Maybe the best film I saw at Tribeca this year, this unassuming portrait of a South Korean couple – he's deaf and blind; she's a dwarf – is a poetic, unsentimental look at love, loneliness and co-dependence that's far more transcendent than the above description suggests. With no voice-over or expositional titles, the film puts the viewer completely into the rhythms and perspectives of this congenial disabled pair. Changing a lightbulb allows for a triumph over adversity; going snow tubing and hugging trees is sheer bliss; walking down the street alone is a tense and fraught journey. Touching without being precious, The Planet of Snail is a place that's worth the trip.
Another lyrical journey, into a small island off the coast of Kenya, this captivating documentary follows an elderly fisherman—nicknamed "The Commander"—on his last chance to capture a giant shark. Already touted by the New York Times, I'm not the first person to highlight the film, and I probably won't be the last. While the film takes its time, and features some voiceover from the filmmaker that isn't always necessary, it's always engrossing, even taking on the narrative tension of a "Moby Dick," as you root for the old hero to fulfill his mission. While the doc adopts the mystical storytelling technique of an African griot, there is also some very down-to-the-earth realist humor, as the old man bosses and bickers with his grown-up grandson, who stands faithfully by his grandfather's side, as they root out sea snakes, poisonous fish, small octopi and giant manta rays together.

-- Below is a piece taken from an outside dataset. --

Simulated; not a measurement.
{"step": "AlFI* → AlI* + F*", "face": "Al₃Ti(110)", "about": "Part of a network of reactions for the thermal atomic layer deposition of Al3Ti on itself. The slab was cut from the crystal at rev-vdW-DF2's lattice (a = 3.833, c = 8.610 Å), and is 8.1 Å thick, with its lowest 57% of atoms held and Al outermost. In rev-vdW-DF2 it had the lowest surface energy of 23 endings of 9 low-index faces that aren't polar, each in its smallest cell, at chemical potentials midway between those of the film's equilibria with its two neighbouring solids. In rev-vdW-DF2's tests of this slab with Cl, CO and an adatom, a finer k-mesh than the energies' moved an energy of adsorption by up to 0.03 eV (1.9%), a wider cell (where the site was the same) by 0.007 eV (0.5%), and more held layers by 0.07 eV (4.5%), where the percentages are of those energies' mean size.", "method": "Plane-wave PAW DFT in our DFT code. rev-vdW-DF2 made the structures and vibrations, from starts that learned potentials proposed, and r²SCAN+rVV10, optB88-vdW and RPBE are single points on those structures. optB88-vdW is close kin to rev-vdW-DF2, so their agreement shows little, and RPBE has no dispersion, so it binds large fragments too weakly. A star marks what is adsorbed. Each fragment is alone in its cell on a clean face, where a film that grows is crowded and rough. Energies are electronic, with no zero-point energy unless they say so. The slab is Al66Ti18, with its lowest 48 atoms held, in a cell of 1.40 nm² by 25 Å, with a dipole correction. Its k-mesh is 2×2 shifted for structures and 3×3 shifted for energies, which are extrapolated from a Gaussian smearing of 0.2 eV. Each energy had a search for lower electronic states. rev-vdW-DF2's also tested for a magnet, and the other methods have spin only where it found one. Reactants and products are each at their lowest found, and apart, from runs that aren't among those timed here. Atoms count as bonded within 1.22 times the sum of their covalent radii plus 0.1 Å, and hollows of different stacking aren't told apart.", "search": "The learned potential PET-MAD began 18 scans and 40 guesses with the bonds half made, and refined the lowest, which it also tried at 24 other places. Another learned potential climbed from 32 copies of the lowest tops. DFT tried 3 of the lowest paths, and a lower one may exist. Moves between sites and conformers are taken to be faster than the step. One calculator jumped between all these structures, which is the likely cause of any warning on its trajectory's energy.", "known_errors": ["Against 15 barriers of small molecules on Ru, Rh, Ir and NiAl, derived from measurements (three are those of functionals that match molecular beams, one of them RPBE), the mean absolute error was 0.41 eV (46% of the mean size) in rev-vdW-DF2, 0.50 (55%) in r²SCAN+rVV10, 0.35 (39%) in optB88-vdW and 0.16 (18%) in RPBE. On average rev-vdW-DF2 put the 7 from the gas 0.56 eV (77%) too low, the 5 splittings on the surface 0.29 eV (31%) too low and the 3 recombinations 0.28 eV (22%) too high. In rev-vdW-DF2, 29 differences between them of over 0.2 eV (0.87 on average) were 58% off, and 86% had the right sign. So rev-vdW-DF2 missed our pass mark (0.2 eV and 25%, with differences under 50% off and 85% right in sign). RPBE met it. Trends between faces are barely tested. No measured case had a halogen, a precursor or a large ligand, or was on Mo or a silicide.", "In all 26 whole reactions that were checked against tabulated enthalpies (of metal halides, carbonyls and RuO₄), all four methods put the way from the gaseous precursor to the film too far uphill, by a mean 1.6 to 1.9 eV a molecule (47% to 57% of the mean size). Their spread doesn't show this error, and how it's shared among the steps is unknown.", "A random 162 steps were searched again on PET-MAD alone, about three times as hard and from another seed. In rev-vdW-DF2 its top was over 0.1 eV lower (about 14% of a typical barrier) in 24, and that much higher in 11. Only 10 of the lower ones were converged saddles that lead to the products, and those were at most 0.5 eV lower.", "As a test of the program alone, VASP made r²SCAN+rVV10 single points on the same structures for 83 steps of smaller fragments without spin. Its barriers differed from our DFT code's by a mean 0.003 eV (0.5% of their mean size), and by at most 0.01."], "outcome": "The top is a saddle that was converged on DFT's forces, with a negative curvature along its mode. DFT relaxations from its two sides gave the structures before and after it.", "top_above_the_reactants_eV": {"rev-vdW-DF2": 0.57, "r²SCAN+rVV10": 0.66, "optB88-vdW": 0.57, "RPBE": 0.54, "range": "0.12 eV, 21% of their mean size (0.09 eV without RPBE)"}, "reaction_energy_eV": {"rev-vdW-DF2": 0.48, "r²SCAN+rVV10": 0.5, "optB88-vdW": 0.48, "RPBE": 0.42, "range": "0.08 eV, 17% of their mean size (0.02 eV without RPBE)", "signs": "agree"}, "rates": {"about": "By transition-state theory, at kT/h over the highest in free energy of the top and the two sides, with no tunnelling, diffusion or count of equivalent paths. Where two fragments meet, a constant is per site, and is to be multiplied by both coverages. The adsorbate's atoms vibrate harmonically on a rigid slab, with imaginary modes and those under 50 cm⁻¹ raised to that, which understates the entropy of what is loosely bound.", "°C": [200, 300, 400], "forward": {"rev-vdW-DF2_zero_point_change_to_the_top_eV": -0.02, "rev-vdW-DF2_prefactor_over_the_top_at_300_°C_per_s": "7.0e+12", "log10_rate_constant_per_s": {"rev-vdW-DF2": [7.0, 8.0, 8.8], "r²SCAN+rVV10": [6.0, 7.2, 8.1], "optB88-vdW": [7.0, 8.0, 8.8], "RPBE": [7.3, 8.3, 9.0], "range": [1.3, 1.1, 0.9], "range_without_RPBE": [1.0, 0.8, 0.7]}}, "backward": {"rev-vdW-DF2_zero_point_change_to_the_top_eV": -0.01, "rev-vdW-DF2_prefactor_over_the_top_at_300_°C_per_s": "3.9e+12", "log10_rate_constant_per_s": {"rev-vdW-DF2": [11.7, 11.9, 12.0], "r²SCAN+rVV10": [11.0, 11.3, 11.5], "optB88-vdW": [11.7, 11.9, 12.0], "RPBE": [11.4, 11.6, 11.8], "range": [0.7, 0.6, 0.5], "range_without_RPBE": [0.7, 0.6, 0.5]}}}, "in_rev-vdW-DF2": {"apart": {"AlFI*": "Al to 4 Al and 1 Ti; F to 1 Al", "AlI*": "Al to 4 Al and 1 Ti", "F*": "F to 2 Al"}, "along_the_path": {"before": {"eV_against_the_top_on_the_structures_mesh": -0.56, "parting_Al1–F2_Å": 1.84, "bonded": "Al to 4 Al and 1 Ti; F to 1 Al"}, "top": {"eV_against_the_top_on_the_structures_mesh": 0.0, "parting_Al1–F2_Å": 2.68, "bonded": "Al to 4 Al and 1 Ti; F to 2 Al"}, "after": {"eV_against_the_top_on_the_structures_mesh": -0.06, "parting_Al1–F2_Å": 2.86, "bonded": "Al to 4 Al and 1 Ti; F to 2 Al"}}, "at_the_top": {"bonds_to_the_slab_Å": {"Al1–Ti(s)": [2.52], "Al1–Al(s)": [2.8, 2.85, 2.94, 3.07], "F2–Al(s)": [1.8, 2.33]}, "own_bonds_Å": {"Al1–I3": 2.5}, "bader_charge_e": -1.13, "bader_charges_e": {"Al1": 0.52, "F2": -0.96, "I3": -0.69}, "work_function_eV": {"clean": 4.3, "with_it": 4.6}, "d_band_centre_of_the_bonded_atoms_when_clean_eV": 1.23, "largest_move_of_a_slab_atom_Å": 0.17, "wavenumbers_cm-1": "94i 12 23 87 114 126 179 406 425", "structure_Å": "Al1 0.00 0.00 1.24; F2 0.58 -2.60 1.54; I3 -0.43 0.37 3.67; Ti(s) 0.21 -0.08 -1.27; Al(s) 1.60 2.12 -0.02; Al(s) -1.16 -2.30 0.02; Al(s) -1.19 2.18 -0.04; Al(s) 1.64 -2.34 0.11"}}, "run_times": ["a search for a fragment's poses with the learned potential PET-MAD (87 atoms): 359 s on 16 vCPUs (AMD EPYC).", "a search for a step's saddles with the learned potential PET-MAD (87 atoms): 495 s on 16 vCPUs (AMD EPYC).", "rev-vdW-DF2 search for a saddle and its ends in our DFT code, with the learned potential PET-MAD choosing the steps, 2 runs (87 atoms): 282 to 331 s each on 16 vCPUs (AMD EPYC).", "rev-vdW-DF2 relaxation of a slab in our DFT code (84 atoms): 22 s on 16 vCPUs (AMD EPYC).", "rev-vdW-DF2 single point on a slab in our DFT code, with a search for lower electronic states, 3 runs (84 to 87 atoms): 16 to 1,318 s each on 16 vCPUs (AMD EPYC, Intel Xeon).", "r²SCAN+rVV10 single point on a slab in our DFT code, with a search for lower electronic states, 2 runs (84 to 87 atoms): 87 to 121 s each on 16 vCPUs (AMD EPYC).", "optB88-vdW single point on a slab in our DFT code, with a search for lower electronic states, 2 runs (84 to 87 atoms): 23 to 32 s each on 16 vCPUs (AMD EPYC).", "RPBE single point on a slab in our DFT code, with a search for lower electronic states, 2 runs (84 to 87 atoms): 21 to 55 s each on 16 vCPUs (AMD EPYC).", "searches for saddles and their ends with a learned potential, and not DFT (87 atoms): 27 s on one shared H100.", "rev-vdW-DF2 force constants of an adsorbate by finite differences in our DFT code (87 atoms): 204 s on 16 vCPUs (AMD EPYC)."]}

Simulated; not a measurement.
{"title": "Electromigration barriers: the divacancy in Al3V", "crystal": {"formula": "Al3V", "structure": "D022", "space group": "I4/mmm (139)", "r²SCAN conventional cell's edges in Å, and its angles": [3.745, 3.745, 8.241, 90.0, 90.0, 90.0]}, "method": "Plane-wave PAW DFT in our DFT code, in a periodic cell of 108 sites, at the perfect crystal's lattice at 0 K, with no spin–orbit coupling or zero-point energy. The learned potential PET-MAD proposed the starting structures, and gives none of the values. Structures and vibrations are r²SCAN's, without spin, with 0.25 eV of Gaussian smearing and k-points about 0.25 Å⁻¹ apart. Energies are single points on an interpolated mesh that is three times as fine, extrapolated from 0.15 eV of smearing to none, each with a search for lower electronic and magnetic states at 0.40 Å⁻¹. PBEsol and RPBE take those structures, scaled to their own volumes of the crystal. The smooth cutoff's middle is 390 eV in r²SCAN and 360 eV in the others. Each energy is corrected to zero pressure, by r²SCAN's stress and bulk modulus.", "lab_check": "This method missed its lab check. The main method differed from the measured values of 12 energies of vacancies' formation and migration by 13% on average; 5 elements' activation energies of self-diffusion by 3% on average; 5 elements' diffusion coefficients at high temperatures by a factor of 6.9 on average (all too low); 7 tracers' activation energies in compounds by 25% on average (5 too high); and 4 tracers' diffusion coefficients in compounds by a factor of 110 on average (all too low). Those are in Al, Co, Cu, Mo, MoSi2, Ni2Si, Ni3Al, NiAl, TiAl and W, and we found no firm value for Ru, Rh or Ir. Only the compounds' tracers were outside our limits. Compounds were taken as exactly stoichiometric, though a slight excess of one element can move their energies by more than these misses.", "our_tests": "In r²SCAN, in five or six crystals of high symmetry, cells of over twice the size moved 24 single defects' formation energies by 2% on average (0.13 eV at most), and 10 vacancies' barriers by 2% (0.08 eV). One of those cells' 9 searches for an interstitial missed its lowest form, by 0.2 eV. Denser k-points moved such energies by under 1% on average, and prefactors by up to threefold. A second search, on another potential, repeated 20 of 20 defects' barriers, and VASP's single points differed on 13 by under 1% on average (0.04 eV at most). But across all our crystals, a further search from another seed, which also allowed wider forms, found a form or route over 0.03 eV lower, or a new direction, for 30 of 700 bulk defects (4%). Those were redone, or say so.", "about": "As this defect travels it carries 1 Al atom the other way and 1 V atom the other way. A migration barrier is the highest saddle of the lowest route found on which the defect advances without end, over the lowest form that has the same atoms, which needn't lie on that route. How much it carries depends on its number too, so the activation energy adds its formation energy, with atoms taken from or given to the bulk. That is an effective energy at 300 °C, with the chemical potentials that the bulk's single defects set at the exact composition. Rates are from classical harmonic transition-state theory, with the forms in equilibrium with each other, and are poor for barriers under about 0.15 eV. All methods use r²SCAN's vibrations of all the free atoms. Diffusion is that of a walk on the listed hops, with the limiting hop's prefactor for the minor ones. Its count of parallel paths can be threefold off. The temperatures stand for a working chip, an accelerated test and the hottest step in making its wiring, at zero pressure. The current's force isn't calculated here. Lengths are in Å, volumes in Å³, charges in e and moments in μB. Bader charges are rough, and are left out where the program found their basins unstable.", "search": {"about": "The potential tried hops of near atoms of either element into an empty site, and of two in a chain where one alone fell back. The defect had to stay within about 5 Å across, with at most three further misplaced atoms or empty sites. It sought no saddle over 7 eV. r²SCAN screened the likely hops by single points, and refined the lowest routes by climbing-image elastic bands.", "on the potential": {"forms": 331, "elastic bands": 714}, "in r²SCAN": {"single points": 47, "relaxations": 6, "elastic bands": 6}}, "effective formation energy of its lowest form, eV": {"r²SCAN": 3.02, "PBEsol": 2.87, "RPBE": 2.59, "spread": "0.43 eV, or 15% of their mean size"}, "binding energy of form 1 against its parts far apart (Al vacancy and V vacancy), in eV, positive if bound": {"r²SCAN": 0.3, "PBEsol": 0.22, "RPBE": 0.21}, "supercell": [[0.0, -11.2342, 0.0], [-11.2342, 0.0, 0.0], [5.6171, -5.6171, -12.3617]], "perfect crystal, in r²SCAN": {"Al": {}, "V": {}}, "forms, with energies over each method's lowest": [{"form": 1, "energy, eV": {"r²SCAN": 0.0, "PBEsol": 0.0, "RPBE": 0.0}, "in r²SCAN": {"parts": [{"part": "Al vacancy", "site's multiplicity and symmetry": "2, 4/mmm", "neighbours": {"Al": "4 at 2.70, 4 at 2.74", "V": "1 at 2.72, 2 at 2.75"}, "neighbours in the perfect cell": {"V": "4 at 2.65", "Al": "8 at 2.78"}}, {"part": "V vacancy", "neighbours": {"Al": "3 at 2.56, 4 at 2.77, 4 at 2.81"}, "neighbours in the perfect cell": {"Al": "4 at 2.65, 8 at 2.78"}}], "the parts' distances from each other": [2.65], "structure": {"elements, in order": "Al80V26", "positions": [[-1.8975, -11.2313, -6.0899], [-3.7117, -9.3755, -6.1375], [-0.0194, -11.2313, -4.1205], [1.8698, -11.2402, -6.1682], [0.0028, -9.3604, -6.1789], [-7.4165, -11.1881, -4.1208], [-5.604, -11.2668, -6.1387], [-7.5138, -9.3691, -6.1984], [-5.6113, -9.367, -0.064], [-3.7126, -9.3759, -2.1034], [-5.6098, -7.4653, -2.0432], [-3.7907, -7.5631, -4.1202], [-1.8671, -7.4759, -6.169], [-3.7387, -5.6154, -6.1682], [-1.8738, -9.3623, -0.0315], [0.0032, -9.3602, -2.0618], [-1.8675, -7.4758, -2.0718], [0.0145, -7.4743, -4.1207], [1.875, -7.4824, -6.1765], [0.002, -5.6141, -6.1906], [-9.3687, -9.3604, -0.0039], [-7.5142, -9.3691, -2.0426], [-9.3592, -7.4823, -2.0646], [-7.4307, -7.5494, -4.1206], [-5.6095, -7.4653, -6.1976], [-7.4967, -5.62, -6.1761], [-1.8846, -13.094, -8.2048], [-0.0039, -13.1084, -10.2992], [-1.8698, -11.2297, -10.2882], [-5.618, -5.6096, -0.0049], [-3.7389, -5.6146, -2.0731], [-5.6185, -3.7477, -2.0624], [-3.7486, -3.7258, -4.1223], [-1.8761, -3.742, -6.1757], [-3.7482, -13.0812, -6.0907], [1.8714, -13.1039, -8.2388], [3.7477, -13.1096, -10.3017], [1.8682, -11.2298, -10.3015], [-1.8753, -5.616, -0.0024], [0.0018, -5.614, -2.0502], [-1.8766, -3.7416, -2.0654], [0.0094, -3.7542, -4.1202], [1.8691, -3.7468, -6.1906], [-0.0028, -13.1028, -6.1759], [-5.6166, -13.1052, -8.2109], [-3.7491, -13.109, -10.2881], [-5.62, -11.2304, -10.2901], [-9.3599, -5.6189, 0.0118], [-7.4966, -5.6199, -2.065], [-9.3651, -3.7468, -2.05], [-7.5054, -3.7591, -4.1204], [-5.6188, -3.748, -6.1795], [-7.5035, -13.1121, -6.1695], [-1.8733, -9.3621, -8.2101], [-0.0026, -9.359, -10.3016], [-1.8693, -7.4925, -10.3013], [-5.6168, -1.8711, -0.0309], [-3.748, -1.8467, -2.1513], [-5.6041, -11.2666, -2.1025], [1.8652, -9.3606, -8.2368], [3.7469, -9.3575, -10.3041], [1.868, -7.4916, -10.3144], [-1.8846, -1.8594, -0.0358], [-0.003, -1.8685, -2.0648], [-1.8977, -11.231, -2.1513], [-5.6113, -9.3673, -8.1769], [-3.7484, -9.3588, -10.2897], [-5.6211, -7.4913, -10.3035], [-9.3628, -1.8695, -0.0021], [-7.5036, -1.8778, -2.0719], [-9.3643, -11.2402, -2.0727], [-1.8752, -5.6163, -8.2388], [-0.0029, -5.6133, -10.3127], [-1.8702, -14.9745, -10.299], [1.8746, -5.6187, -8.2525], [3.7473, -5.6124, -10.3144], [1.8689, -14.9759, -10.3131], [-5.6183, -5.6102, -8.2366], [-3.7489, -5.6128, -10.3013], [-5.6198, -14.9761, -10.3015], [-3.7525, -11.2263, -8.1933], [-0.0013, -11.2337, -8.2447], [3.7447, -11.2299, -8.2333], [-3.7492, -7.4893, -8.233], [-1.8033, -9.2898, -4.1206], [0.0035, -7.4816, -8.2543], [1.8885, -9.3613, -4.1208], [3.7496, -7.4943, -8.2375], [-7.4846, -7.4943, -0.0035], [-5.6185, -5.6338, -4.121], [-3.7451, -3.7431, -8.2448], [-3.7494, -7.4888, -0.0077], [-1.8739, -5.615, -4.1204], [-0.0008, -3.7441, -8.2544], [0.0033, -7.4817, 0.0135], [1.8794, -5.6248, -4.1203], [3.7373, -3.7477, -8.2545], [-7.4969, -3.7476, 0.0133], [-5.6897, -1.9411, -4.1214], [-3.745, -3.7426, 0.0034], [-1.8235, -1.9219, -4.1202], [-0.0008, -3.7439, 0.0137], [1.869, -1.8711, -4.1205], [-7.4896, 0.0047, -0.0079], [-3.7527, 0.0078, -0.0475], [-0.0013, 0.0006, 0.0038]]}}}, {"form": 2, "energy, eV": {"r²SCAN": 0.17, "PBEsol": 0.07, "RPBE": 0.14}, "in r²SCAN": {"parts": [{"part": "Al vacancy", "site's multiplicity and symmetry": "4, -4m2"}, "V vacancy"], "the parts' distances from each other": [2.78]}}, {"form": 3, "energy, eV": {"r²SCAN": 0.88, "PBEsol": 1.05, "RPBE": 0.92}, "in r²SCAN": {"parts": ["V vacancy", "V vacancy", {"part": "V on Al's site", "site's multiplicity and symmetry": "2, 4/mmm", "moment": 1.88}], "the parts' distances from each other, from an antisite's lattice site": [5.3, 2.65, 2.65]}}, {"form": 4, "energy, eV": {"r²SCAN": 1.24, "PBEsol": 1.14, "RPBE": 1.11}, "in r²SCAN": {"parts": ["V vacancy", "V vacancy", {"part": "V on Al's site", "site's multiplicity and symmetry": "4, -4m2", "moment": 1.21}], "the parts' distances from each other, from an antisite's lattice site": [4.9, 2.78, 2.78]}}, {"form": 5, "energy, eV": {"r²SCAN": 1.35, "PBEsol": 1.34, "RPBE": 1.28}, "in r²SCAN": {"parts": [{"part": "Al vacancy", "site's multiplicity and symmetry": "2, 4/mmm"}, {"part": "Al vacancy", "site's multiplicity and symmetry": "2, 4/mmm"},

A complex and sympathetic portrait of America’s economic crisis, “Downeast” observes the financial struggles of Boston-based entrepreneur Antonio Bussone, a man "from away" who tries to purchase a shuttered cannery in coastal Maine, with plans to transform it into a lobster processing facility and rehire the laid-off workers. Everyone in the film is a great character: the amiable elderly unemployed, with their thick Maine accents and their willingness to work long hours, even though they can barely walk; the foreign-tongued Bussone, who tries to stay optimisic despite the sinking ship that surrounds him; and the wary local lobstermen and selectmen, a wily bunch who are quick to predict Bussone's downfall. With a delicate eye for detail and the beauty of the coastal environs, filmmakers David Redmon and Ashley Sabin ("Mardis Gras: Made in China," "Girl Model") continue to uncover universal truths about the sad state of our global economy with deeply intimate, local stories.